We go home to our lazy boys, our big screen TV’s, our microwave dinners, and we do so at the expense of something so much more powerful and meaningful than these devices, these technologies, these luxuries, could ever be. What are you storing up, and what does that say about your maturity? What does that say about your faith? What does that say about your joy?
(read/pray)
- Perishable or Eternal?
In today’s passage we see two characteristics of the earthly treasure. The first that Jesus touches on in verse 19, and then again in verse 20, is the concept of perishability. Essentially, WHAT is your treasure?
When Jesus warns us not to have treasure that moth and rust are able to destroy, what is he really getting at? (take answers)
- Does your treasure fade over time? (Do we need to keep upgrading?)
- Are the elements of the earth able to corrode your treasure? (What material is it made of?)
- Is your treasure in a place where the elements of corrosion can reach it? (Is your treasure in an incorruptible location?)
II. Shoe Box or Bank Vault?
The second question that Jesus wants us to wrestle with is not so much what the treasure is as much as where that treasure is located.
When I was growing up and through my college years, I had a horrible filing system for all my important papers. Things like my birth certificate and passport could usually be found right next to other treasures like my Barry Sanders rookie card and my Dairy Queen Ice Cream Cake frequent buyer card in an old shoe box under my bed. Not the most secure of locations…
What is Jesus really getting at when he tells us not to store up our treasures where thieves can break in and steal it? (take answers)

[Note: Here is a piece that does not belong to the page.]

B 89, 195205), and count from that method's own band edges. The ions beyond the cell are added, as a second vibration that a point charge displaces, to the relaxation energies, Huang–Rhys factors, light, barriers and cross-sections. Cross-sections follow Alkauskas, Yan and Van de Walle (Phys. Rev. B 90, 075202), on each method's anharmonic curves. All take HSE06's electron–phonon coupling with the bands within 26 meV of the edge, uncorrected for the cell's charge, and a point charge's Sommerfeld factor at HSE06's harmonic mean mass. That analysis is by our own code. There is no spin–orbit coupling, dispersion term, vibrational entropy or narrowing of the gap by vibrations.", "lab_check": {"result": "This kind missed most of the marks that were set before it was compared with measurements. Only its levels passed. The figures are HSE06's, mostly for Si, Ge and GaN, and no gate oxide or silicon nitride was checked.", "levels": "Passed in HSE06 and DD-r²SCAN, and missed in the other two. 55 of 57 were found, and missed by 0.13 eV on average (10% of the gap), and by up to 0.67. DD-r²SCAN's missed by 0.13, HISS's by 0.18 and r²SCAN's by 0.28. Differences within a host missed by 0.14 eV, which is 90% of their mean size, though those over 0.2 eV had the right sign in 93% of pairs. The only three in oxides (Ga₂O₃ and ZnO) were all about 0.4 eV too shallow (34 to 71% of their depth). HSE06's gaps of GaN and AlN are 8% too narrow, and the other hybrids' 5 to 16% too wide. Oxides' gaps may be further off.", "relaxation_energies": "Missed. 20 were too large by 0.17 eV on average (53% of the measured mean), as an offset and not a factor, and the other hybrids' were larger still. In GaN about 0.07 eV of that comes from how the measured ones are defined. Changes within a host were good to 28%, and those over 0.1 eV had the right sign in 96% of pairs. Ten phonon energies were 37% too low, largely as they leave out the ions beyond the cell.", "light": "Missed. All 16 energies were too low, by 0.45 eV on average (17%; DD-r²SCAN's missed by 12% and HISS's by 11%) and by up to 1.3 in ZnO, though changes over 0.2 eV within a host all had the right sign. Ten widths in GaN were within 11% on average, but their order was unreliable.", "cross_sections": "Missed badly. 30 of 44 got a value. The 16 that release under three times their relaxation energy were off by a median factor of 10, and by up to 10⁵. The other 14 were off by a median factor of about 6,000, and by up to 10¹⁰ or more, nearly all too low, as were all 7 at attractive centres.", "barriers": "Missed. The cross-sections' own had a value for only 11, which missed by 0.02 eV on average, or as much as their size. Of the 16 classical barriers on the curves, 8 were under 0.1 eV, and the rest were 0.12 to 2.3 eV. So a high barrier or a small cross-section here doesn't show that the real capture is slow."}, "known_error": "A random sample, of 69 levels of 25 defects, was repeated in HSE06 in a cell about twice as large, at one k-point. In gaps over 2 eV the levels moved by 0.3% of the gap on average, the relaxation energies by 1.5% of their mean and the barriers by 5% of theirs. In narrower gaps those were 1.3%, 7% and 27%, the last mostly in a few cases. Cross-sections typically moved under twofold, but at worst by over 10⁵ (in Ge). Searching 26 crossings in all coordinates changed their barriers by about 20% of their mean, and lowered 5 by over 0.1 eV. In a small cell, VASP's HSE06 repeated 172 sums of the two relaxation energies to 0.3% of their mean in the wider gaps, and to 0.5% in the narrower. In one more it ended in another electronic state, and was 55% higher. Searching 61 defects again, with three times the random moves, found a lower state at 7 of their 183 stable charges (4%).", "definitions": "Q is the mass-weighted distance along the straight line from the higher charge's minimum (x = 0) to the lower's (x = 1). A charge's relaxation energy is its energy at the other's structure above its own minimum. Its phonon energy is from the cell's curvature along Q about that minimum, and its Huang–Rhys factor counts the phonons in its relaxation. A barrier on the curves is the least classical energy at which the two states meet, with the carrier at its band's edge. Tunnelling or a crossing off the line can make a real activation energy far lower, and a repulsive centre's field adds to it. Marcus's is (released − λ)²/4λ, for the mean relaxation energy λ, where the two are within twofold. A capture is inverted if it releases more than the final charge's relaxation energy. Light's energies are vertical ones, between the level and that band's edge. They're given where they lie in the gap and both charges keep the carrier on the defect, and don't show that it glows. A width is at half height, for a Gaussian. A cross-section is for direct capture by many phonons alone, into one final structure, and is the coefficient over √(3kT/m), with the density-of-states mass. It leaves out capture through excited or hydrogen-like states, other vibrations, Auger capture and light, so a real one can be far larger. The carrier is taken to be in its band, though many oxides trap holes by themselves. A host's atom between the sites, with an empty site beside it, has sometimes just swung aside by about 1 Å, with its bonds whole. A small v is a vacancy.", "notes_with_values_in_HSE06_unless_they_name_another_method": ["In this host HSE06 traps a hole with no defect, about 0.11 eV from its band's edge. So a defect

- The location of our treasure speaks volumes of how important that thing really is to us.
- The location of our treasure shows how mature we are to protect it.
3 Objections:
- So are we allowed to have earthly things? If so, are we allowed to enjoy them? (The problem is not when men own possessions, but rather when possession own men.)
- How do we “lay up” treasures in heaven? (By acquiring the knowledge and Truth that transcends time itself. By knowing Jesus intimately, you have a greater treasure than can ever be won in the physical realm. Why? It’s eternal, it does grant you life in Heaven, it is always relevant to any and all situations.)
- What do we do if our treasure and heart are not in the right place? 1. Pray that God would change your desires. 2. Get into the word daily 3. Suggested reading List: Desiring God by John Piper, Knowing God by J.I. Packer
Closing thought: You are what you love. We need to elevate what we love, what we consider to be a treasure, making sure that this treasure is eternal in nature, incorruptible by time, rust, and moths, and then we need to store that treasure in our hearts, a place that in unreachable by thieves. We need to fall in love with Christ, and make the gospel our treasure.
As C.S. Lewis wrote: Indeed, if we consider the unblushing promises of reward and the staggering nature of the rewards promised in the Gospels, it would seem that Our Lord finds our desires, not too strong, but too weak. We are half-hearted creatures, fooling about with drink and sex and ambition when infinite joy is offered us, like an ignorant child who wants to go on making mud pies in a slum because he cannot imagine what is meant by the offer of a holiday at the sea. We are far too easily pleased.